I can only remember her first name, Annalise. She was tall and buxom with long blonde hair, and just the hint of a Dutch accent. It was July 2000 the first and only time I met her at an Air Supply concert at the California Mid-state Fair in Paso Robles.
I could not beleive our luck when Todd and I got front row seats for the concerts (the band preformed twice that day.) We ended up seated next to a woman named Jennifer who I had met twelve years or more earlier at some other Air Supply concerts, on a completely different coast. She was at this concert with her kids; a son who had just graduated from UCLA, and a 5year old who did not seem as excited to be there as we were.
There was a couple behind us who had been following the band for 25 years. I felt strangely jealous of these Air Heads because they could afford to follow the band around from concert to concert, and yet I also felt a sense of camaraderie with these people who loved my band as much as I did (although none of them had named their children after the band members like I had).
Annalise was at the concert alone, although she knew all the hard core Air Heads. She sat next to Jennifer and they started talking. It wasn't until intermission that she introduced herself to me.
At first I almost saw her as a rival- I can't explain why. But as we talked I realized that she was just the sweetest person in the world. She gave me an orange guitar pick that Graham had given to her. She told me about how she had seen Air Supply on television and fallen in love with Graham. She and her mother used to travel to the concerts together, but her mother had recently passed away. She said that the band had sent her flowers when her mother died. I could see how desperately lonely she was, and how much the small gesture of flowers had meant to her.

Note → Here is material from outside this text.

a-SiO₂/(Pm,Ce)Ox/a-HfO₂ (Pm:Ce = 75:25 in the interlayer)
functional: ML-r2SCAN
remark: a learned potential made the glass; this method failed a lab check; the HfO2 is largely crystalline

After the concert she took me by the hand and lead me to the side of the stage where we waited for the band to come out. It always seems like it takes forever when you are waiting to meet the band. Annalise and I talked and talked while we waited, and then they finally came out.

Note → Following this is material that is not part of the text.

Fe10Pt6C [P4/mmm], (100) surface / ML-DFT-r2SCAN / specific surface energy 2.1 J/m²
ScPtSb (110)/cubic lead titanate (110) heterojunction / ML-r2SCAN+rVV10 with HSE06 band edges / valence band offset ΔEv (positive if lower in PbTiO₃) 2.8 eV
AlGePSr₂ [P2₁/m, #11], nickel incorporated on the germanium sublattice / ML-DFT-HSE06 (remark: further charges may be stable) / acceptor level (0/−1) above Ev 0.4 eV
a-Ge₂₀Si₇Se₅₇S₁₆ (at.%) / ML-r2SCAN+D3 (remark: a learned potential made the glass) / predicted band gap excluding tail states 1.9 eV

Who can remember the silly things they babble when they meet their favorite band? It wasn't the first time I had met them. Russell seemed to vaguely remember me, and he actually shook Todd's hand and thanked him for bringing me to the concert. When I told them that we had named our youngest son after them, Russell gave me a kiss on the cheek.

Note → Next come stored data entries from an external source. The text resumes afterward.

Q: What does ML-r²SCAN give for Sc4B5Pb2Se10 in #139?
A: The plasma energy is 2.17 eV.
Properties predicted by machine learning for known or invented materials:

ML-HSE06 hybrid DFT predicts that the point defect Mg_In in tetragonal ordered In0.75Al0.25Sb in I-42m, no. 121 (remark: further charges may be stable) has a transition level below conduction band (0/-1) of 0.8 eV.
ML-DD-RSH-CAM gives the point defect Ag_i in hexagonal SrAgP in P63/mmc, no. 194 (remark: further charges may be stable) a transition level below conduction band (0/-1) of 0.3 eV.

# ML estimates for possibly hypothetical materials (not simulated directly)

According to ML-r²SCAN, Ta6AlSi6NiAu4 in P-62m has a Drude plasma energy ħΩ_p of 2.4 eV. At the ML-r²SCAN level, Ti2CrB6 in P6/mmm shows a r2SCAN plasma frequency of 3.6 eV. According to ML-r²SCAN, Zn5Zr2Al4 in P2/m, #10 has a Drude plasma energy ħΩ_p of 3.4 eV. At the ML model of the bands' velocities (r2SCAN, with PBEsol's spin-orbit correction) level, LiCPd in P4/nmm, #129 shows a r2SCAN plasma frequency of 5.1 eV. At the ML-r²SCAN level, NbZn7Ag3GeMoRh in P-6m2, #187 shows a Drude plasma energy ħΩ_p of 3.7 eV. According to ML-r²SCAN, Pt4NdGe12 in C222, #21 has a Drude plasma energy ħΩ_p of 3.2 eV. According to ML-r²SCAN, AgNi2Mg3La3 in P-62m, #189 has a Drude plasma energy ħΩ_p of 3.1 eV. According to ML-r²SCAN, In8CuCa2 in P4/mmm, #123 has a Drude plasma energy ħΩ_p of 5.8 eV. At the ML-r²SCAN level, Ga3Ni14Y2 in R3m, #160 shows a Drude plasma energy ħΩ_p of 2.6 eV. At the ML-r²SCAN level, Ti2CuGa4 in R-3m shows a Drude plasma energy ħΩ_p of 3.4 eV. According to ML-r²SCAN, Au2Rh6La2CaBa17 in Imm2, #44 has a Drude plasma energy ħΩ_p of 1.4 eV. According to ML-r²SCAN, NiBSb2 in P2/m, #10 has a Drude plasma energy ħΩ_p of 4.9 eV. At the ML-r²SCAN level, Mg4Ti4In3NiHPd3 in P4mm shows a Drude plasma energy ħΩ_p of 2.7 eV. According to ML-r²SCAN, SnPd6Mg in P4/mmm, #123 has a Drude plasma energy ħΩ_p of 4.5 eV. According to ML-r2SCAN+rVV10, Ga2LaP3 in Pc, #7 has a Drude plasma energy ħΩ_p of 1.0 eV. At the ML-r²SCAN level, Ir2Mg2Ge in Immm, #71 shows a Drude plasma energy ħΩ_p of 5.5 eV. At the ML-r²SCAN level, Pd6Sr2Ge in C2/m, #12 shows a Drude plasma energy ħΩ_p of 3.6 eV. According to ML-r²SCAN, Zr9Ga4O3 in P63/mmc has a Drude plasma energy ħΩ_p of 2.0 eV. At the ML-r2SCAN+rVV10 level, Ta2V3As2Ru4 in P3 shows a Drude plasma energy ħΩ_p of 2.1 eV. According to ML-r²SCAN, Ni2ThY in P4/mmm, #123 has a Drude plasma energy ħΩ_p of 5.4 eV. According to ML-r2SCAN+rVV10, Au12Ag8Sr3Ba9 in Cmcm, #63 has a Drude plasma energy ħΩ_p of 2.4 eV. At the ML-r²SCAN level, DyMg3ScZn4Ga5 in P-6m2 shows a Drude plasma energy ħΩ_p of 4.2 eV. At the ML-r²SCAN level, Ca3Zn4Al2 in C2/m shows a Drude plasma energy ħΩ_p of 4.3 eV. At the ML-r²SCAN level, FeZn2Al2Mg8 in Immm, #71 shows a Drude plasma energy ħΩ_p of 3.7 eV.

After the band left Annalise and I talked a while longer. We did not exchange numbers or addresses. We knew we would see each other again, at another concert. I looked forward to it, although I had no idea when it might be.
It was nearly two years later after I got my first computer, I joined some Air Supply fan groups, and someone posted that Annalise had been found dead in a hotel room in Las Vegas where she had checked in for a weekend of Air Supply concerts. She slipped into a diabetic coma and passed away.
I felt a strange sense of loss for this woman that I had only met once. She made a deep impression on me, and I will never forget her.
If anybody who reads this knew Annalise, please let me know. Thank you.